Several examples of grassroots innovation
  • The Hamara Vidhyalaya in Namsai district, Arunachal Pradesh, is fostering tech-based performance assessments
  • Assam’s online career guidance portal is strengthening school-to-work and higher-education transition for students in grades 9 to 12
  • Samarth in Gujarat is facilitating the online professional development of lakhs of teachers in collaboration with IIM-Ahmedabad
  • Jharkhand’s DigiSATH is spearheading behaviour change by establishing stronger parent-teacher-student linkages
  • Himachal Pradesh’s HarGhar Pathshala is providing digital education for children with special needs; Uttarakhand’s community radio is promoting early reading through byte-size broadcasts
  • Madhya Pradesh’s DigiLEP is delivering content for learning enhancement through a well-structured mechanism with over 50,000 WhatsApp groups covering all clusters and secondary schools
  • Kerala’s Aksharavriksham initiative is focusing on digital “edutainment” to support learning and skill development via games and activities.
Suggestion/Measures

Action needs to be taken on multiple fronts.

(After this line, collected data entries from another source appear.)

We ran HSE06 on ZrAuIn intermetallic (P-62m) and found that its calculated electronic band gap is 0.0 eV.
When F_O (site 1 of 2) in CdBi2PbO6 (cadmium bismuth lead oxide) (R3) (1 in 24) is calculated with PBEsol, the net spin magnetization integrated over the cell is 1 Bohr magnetons and the maximum site-projected spin moment is 0.175 Bohr magnetons.
We ran LDA on TaAu4 intermetallic (I4/mmm) and found that its electronic density of states near the Fermi level (within about 0.2 eV) is 0.440 states/eV per atom.
We ran r2SCAN on Nb2WGe6 (niobium tungsten germanide) (C222) and found that its formation enthalpy is -0.2 eV atom⁻¹.
We ran SevenNet-0 (machine-learned potential) on V5MnRu4 intermetallic (P4/mmm) and found that its K0 is 230 GPa.
We ran HSE06 on Sc_V in Li3VOF5 (P1) (1 in 4) (remark: doubtful: the cell isn't fully relaxed) and found that its calculated maximum gap around the Fermi energy is 1.884 eV, its calculated gap between the highest occupied and lowest unoccupied levels is 1.884 eV, its net spin magnetization integrated over the cell is 2 Bohr magnetons and its maximum site-projected spin moment is 0.799 Bohr magnetons.
When a nanosheet of VTeSe4 (C2/m) (2 layers) is calculated with rVV10, the energy of cleavage is 0.4 J m⁻².
When the (11-20) face of AlB3P2As2 (P3m1) (8.4 Å film) is calculated with PBEsol, the valence band maximum below the vacuum level is 4.9 eV.
We ran r2SCAN on Hf2ZrCo3 intermetallic (P4/mmm) and found that its electronic density of states near the Fermi level (within about 0.2 eV) is 0.446 states/eV per atom and its spin polarization ratio near the Fermi energy is 59.82 %.
When Ag substituting for Zn (site 1 of 3) in ZnSe (R3m) (1 in 12) is calculated with OFR2 (remark: doubtful: it includes the strain energy of another functional's geometry), the energy of substitution is 2.0 eV.
When Sc5Co2 intermetallic (C2/c) is calculated with r2SCAN, the shortest interatomic distance is 2.432 Å.
When Zr substituting for Ti in Ba3ScTi2O9 (P-3m1) (1 in 4) is calculated with r2SCAN, the energy of substitution is -0.7 eV.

  • In the immediate term: There must be a mechanism to thoroughly map the ed-tech landscape, especially their scale, reach, and impact. The focus should be on access, equity, infrastructure, governance, and quality-related outcomes and challenges for teachers and students.
  • In the short to medium-term: The policy formulation and planning process must strive to enable convergence across schemes (education, skills, digital governance, and finance), foster integration of solutions through public-private partnerships, factor in voices of all stakeholders, and bolster cooperative federalism across all levels of government. Lessons can be learnt from the Aspirational Districts Programme on tech-enabled monitoring and implementation
  • In the long term: A repository of the best-in-class technology solutions, good practices and lessons from successful implementation must be curated. The NITI Aayog’s India Knowledge Hub and the Ministry of Education’s DIKSHA and ShaGun platforms can facilitate and amplify such learning.
  • Addressing digital divide: Special attention must be paid to address the digital divide at two levels — access and skills to effectively use technology.
  • India’s new National Education Policy (NEP) 2020 is responsive to the need of integrating technolgy with education. It envisions the establishment of an autonomous body, the National Education Technology Forum (NETF), to spearhead efforts towards deployment and use of technology. This needs to be implemented in letter and spirit.

Conclusion
Integrating ed-tech with India’s education sector has a transformative potential for India as it will not only maximize student learning but also help India in realizing a universal access to education.